As Indiegogo, one of the largest crowd-funding platforms, grows, the platform is looking for opportunities to empower entrepreneurs and backers with longer-term connections.
I worked with Vanessa Ng, Ken Chen, and Jess Liu to re-design the profile page to reflect the entrepreneur's journey on the platform and create opportunities for backers who want to support the entrepreneur over the long term.
We worked in four sprints: (1) User Research, (2) Concept Development & Prototyping, (3) User Testing, and (4) High-Fidelity Presentation. I led the second sprint, turning user research insights into profile features and iterating on them. I created an asset library for wireframeing and delivered mid-fidelity mockups to the client with annotations explaining our design decisions.
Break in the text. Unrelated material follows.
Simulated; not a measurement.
{"formula": "Y2MnNpO8", "space_group": "C2/m", "property": "band gap", "method": {"name": "HSE06, without phonons or spin–orbit coupling, but for the values that name the coupling", "program": "dft", "known_error": "In our tests on 44 magnetic insulators of 3d metals, HSE06 missed the measured gap, mostly an edge of absorption, by 0.7 eV on average, and was usually too wide."}, "notes": ["Whether the gap is direct is judged in the zone of the magnetic cell, which is twice as large as the crystal's primitive cell and folds its bands.", "That is with the moments along c, and is only an estimate, since a magnet's band edges may be other states in the two methods.", "The remaining notes are on the crystal's structure and ground state.", "r²SCAN can choose the wrong magnetic order, or give one to a crystal that really has none."], "values": {"band_gap_eV": 2.41, "gap_type": "direct", "least_direct_gap_eV": 2.41, "band_gap_with_spin_orbit_eV": 2.35}, "structure": {"cell": {"a": 7.228, "b": 6.698, "c": 6.905, "beta": 95.85}, "sites": [["Y", "4i", 0.4646, 0, 0.2319], ["Mn", "2a", 0, 0, 0], ["Np", "2c", 0, 0, 0.5], ["O", "4g", 0, 0.2829, 0], ["O", "4h", 0, 0.2953, 0.5], ["O", "4i", 0.1572, 0, 0.2422], ["O", "4i", 0.2044, 0, 0.6929]], "relaxed_in": "r²SCAN", "starting_structure": "a calculated one from the Alexandria database"}, "ground_state": {"method": "r²SCAN", "program": "dft", "energy_above_hull_meV_per_atom": 165, "band_gap_eV": 0.67, "band_gap_with_spin_orbit_eV": 0.61, "magnetic_order": "antiferromagnetic"}, "notes_on_the_results": {"notes": ["The gap with spin–orbit coupling is HSE06's, less the 0.06 eV that the coupling takes from the gap in r²SCAN on this structure.", "The coupling changes the ground state's gap by at most a third, and on average narrows its direct gaps by under a third of the least one, so the bands are taken not to be inverted by it."]}, "run_times": {"this_property": ["HSE06 single point with band energies (24 atoms, 3×3×3 k-mesh, bands at 7 k-points, spin-polarised): 14 min on 16 vCPUs (Intel Xeon)."]}}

We conducted research by interviewing backers on Indiegogo and entrepreneurs who have run at least one successful campaign on the platform. We discovered that people's main concerns with the current profile page include the page's ability to showcase an entrepreneur's reliability and activity, the page's capabilities for personalization, and its accessibility (currently, it is 3-6 clicks away from the campaign page).
After interviewing backers and entrepreneurs, we sorted our insights into categories to identify users' biggest needs from a profile page.
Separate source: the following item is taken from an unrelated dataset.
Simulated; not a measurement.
{"formula": "Ba2Sc2O5", "space_group": "Pbam", "property": "spin–orbit splittings at the band edges", "method": {"name": "r²SCAN with spin–orbit coupling", "program": "dft", "known_error": "In our tests on 11 semiconductors with no atom heavier than tellurium, r²SCAN's split-off energies were typically 5% under the measured ones (in Carrier and Wei, arXiv:cond-mat/0403409), while its gaps are usually too narrow, and its spin splittings have had only one test against measurement (Sakano et al., arXiv:1205.3005)."}, "notes": ["The bands, and so the gap, were made self-consistent with spin–orbit coupling, with no atom moved.", "The crystal has an inversion, which with time reversal keeps every level twofold, so no band's spins are split.", "Coordinates of k are in the reciprocal axes of the conventional cell.", "The remaining notes are on the crystal's structure and ground state.", "The gap in r²SCAN is typically 20 to 30% too narrow, by our tests."], "structure": {"cell": {"a": 5.967, "b": 11.801, "c": 3.999}, "sites": [["Ba", "4g", 0.2341, 0.1263, 0], ["Sc", "4h", 0.2365, 0.8674, 0.5], ["O", "2b", 0, 0, 0.5], ["O", "4g", 0.1932, 0.4011, 0], ["O", "4h", 0.0208, 0.7417, 0.5]], "relaxed_in": "r²SCAN", "starting_structure": "a calculated one from the Materials Project"}, "values": {"r²SCAN_gap_without_the_coupling_eV": 3.13, "r²SCAN_gap_with_the_coupling_eV": 3.13, "valence_top_at": "zone-boundary point k = (0.5, 0.5, 0.5)", "conduction_bottom_at": "zone-boundary point k = (0, 0, 0.5)", "valence_spin_splitting_meV": 0, "valence_spin_splitting_coefficient_α_eV_Å": 0, "conduction_spin_splitting_meV": 0, "conduction_spin_splitting_coefficient_α_eV_Å": 0}, "ground_state": {"method": "r²SCAN", "program": "dft", "energy_above_hull_meV_per_atom": 18, "magnetic_order": "none"}, "notes_on_the_results": {"notes": ["Without the coupling, neither edge is a threefold level that lies clear of the other bands, so no split-off energy is given."]}, "run_times": {"this_property": ["r²SCAN+SOC single point with band energies (18 atoms, 32 k-points, with a search for the band edges): 4.0 min on 16 vCPUs (AMD EPYC)."]}}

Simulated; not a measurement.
{"formula": "YPd3", "space_group": "P6_3/mmc", "property": "Bader charges", "method": {"name": "r²SCAN, with Bader's analysis of the density", "program": "our DFT code", "known_error": "In our tests on over 100 crystals, our DFT code's and VASP's mean charges of an element differed by 0.01 e in the median, and by about 0.3 e at most, in perchlorates, where our DFT code's match a calculation with all the electrons."}, "notes": ["A Bader charge is not an oxidation state: in a salt it's usually smaller, and in an alloy it also counts how the atoms share the space.", "Our own script averages the atoms' charges, and gives any maximum of the density on a bond between two like atoms of a non-metal or metalloid to those atoms.", "Electrons between the atoms, as in an electride, count as an atom's unless the density has a maximum there."], "structure": {"cell": {"a": 5.845, "c": 4.684}, "sites": [["Y", "2c", "1/3", "2/3", 0.25], ["Pd", "6h", 0.8387, 0.6774, 0.25]], "relaxed_in": "r²SCAN", "starting_structure": "a calculated one from the Alexandria database"}, "values": {"mean_charges_e": {"Y": 1.75, "Pd": -0.58}, "mean_basin_volumes_Å3": {"Y": 13.4, "Pd": 18.6}}, "ground_state": {"method": "r²SCAN", "program": "our DFT code", "energy_above_hull_meV_per_atom": 27, "magnetic_order": "none"}, "notes_on_the_results": {"notes": ["The remaining notes are on the crystal's structure and ground state.", "The crystal lies 27 meV per atom above another structure of this formula, a measured one (COD 1522384) in space group Pm-3m."]}, "run_times": {"this_property": ["Our DFT code, r²SCAN single point with Bader charges (8 atoms, 891 k-points): 28 s on 4 vCPUs (Intel Xeon)."]}}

We constructed personas for backers and entrepreneurs based on our user research. Full personas can be seen here.
For the initial prototyping phase, we were asked to explore 3-6 different profile directions. Based on our insights from backers and entrepreneurs, we sketched profiles that focused on reliability, activity, personalization, and a fourth experimental one on the future of Indiegogo as a marketplace. I encouraged the team to sketch layouts and features separately so we could look for convergence in our designs. After this initial divergence phase, we converged on five main features for each page. For example, for the reliability page, we focused on financial and community presence statistics, reviews of the entrepreneur, display of past projects, top backers, and contact information.
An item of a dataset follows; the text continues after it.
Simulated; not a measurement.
{"formula": "La4Te3S", "space_group": "R-3m", "property": "Bader charges", "method": {"name": "r²SCAN+rVV10, with Bader's analysis of the density", "program": "our DFT code", "known_error": "In our tests on over 100 crystals, our DFT code's and VASP's mean charges of an element differed by 0.01 e in the median, and by about 0.3 e at most, in perchlorates, where our DFT code's match a calculation with all the electrons."}, "notes": ["Sites are numbered by element in the order of the structure's list, and are given only where an element's atoms differ by 0.05 e or more.", "A Bader charge is not an oxidation state: in a salt it's usually smaller, and in an alloy it also counts how the atoms share the space.", "Our own script averages the atoms' charges, and gives any maximum of the density on a bond between two like atoms of a non-metal or metalloid to those atoms.", "Electrons between the atoms, as in an electride, count as an atom's unless the density has a maximum there.", "The values leave out spin–orbit coupling."], "structure": {"cell": {"a": 4.423, "c": 44.586}, "sites": [["La", "6c", 0, 0, 0.133], ["La", "6c", 0, 0, 0.376], ["Te", "3a", 0, 0, 0], ["Te", "6c", 0, 0, 0.2458], ["S", "3b", 0, 0, 0.5]], "relaxed_in": "r²SCAN+rVV10", "starting_structure": "a calculated one from the Alexandria database"}, "values": {"mean_charges_e": {"La": 1.49, "Te": -1.45, "S": -1.62}, "charges_of_unlike_sites_e": {"Te1": -1.52, "Te2": -1.42}, "mean_basin_volumes_Å3": {"La": 24.4, "Te": 41.8, "S": 29.1}}, "ground_state": {"method": "r²SCAN+rVV10", "program": "our DFT code", "energy_above_hull_meV_per_atom": 16, "magnetic_order": "none"}, "run_times": {"this_property": ["Our DFT code, r²SCAN+rVV10 single point with Bader charges (8 atoms, 432 k-points): 42 s on 4 vCPUs (AMD EPYC)."]}}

We translated these sketches into mid-fidelity mockups, which we then presented to Indiegogo with annotations justifying each feature that we designed.
We reconnected with our original pool of entrepreneurs from our user research to get their feedback on the layouts and content. To supplement, we also ran unmoderated remote user testing on UserTesting.com.
After conducting user testing, we began to iterate on the layout of our profiles and some of the features on each. For example, after speaking with users, we realized that the product cards we designed needed to serve campaigns at all stages in the process, so we designed for additional edge cases. Another challenge we faced was designing the entrepreneur rating system. During testing, we discovered that people were unsure if the reviews were entrepreneur or campaign reviews, and Indiegogo challenged us to think about how we might help filter out angry spam-type reviews from meaningful ones that could help other backers.
In preparation for our high-fidelity work, we decided to merge the reliability and activity pages because we found that the focus of the two pages was converging on establishing trust between the entrepreneur and the backer. The marketplace and personalization pages were combined into a profile that focuses on establishing the entrepreneur's marketplace presence.
Our final sprint focused on constructing high-fidelity mockups of our profile pages. We let Indiegogo's brand guidelines dictate the styling.
We visited the Indiegogo office to present our findings and designs to the design team. We're excited to see what Indiegogo might do with our research and designs!
Special thanks to Bianca for mentoring us through the project, Genevieve at Indiegogo for offering constructive feedback throughout the process, and Orly at Indiegogo for putting us in contact with entrepreneurs to interview!
After the project concluded, I continued to work on the visual designs for some of the features we created. I iterated on the campaign cards, making changes to the content, colors, iconography, and typography to make them easier to read and create a stronger sense of hierarchy.
After deciding on the final visual design, I designed cards to capture the possible states of a project, from a new campaign to a product on the marketplace.
Finally, I iterated on the reviews concept and prototyped the final design.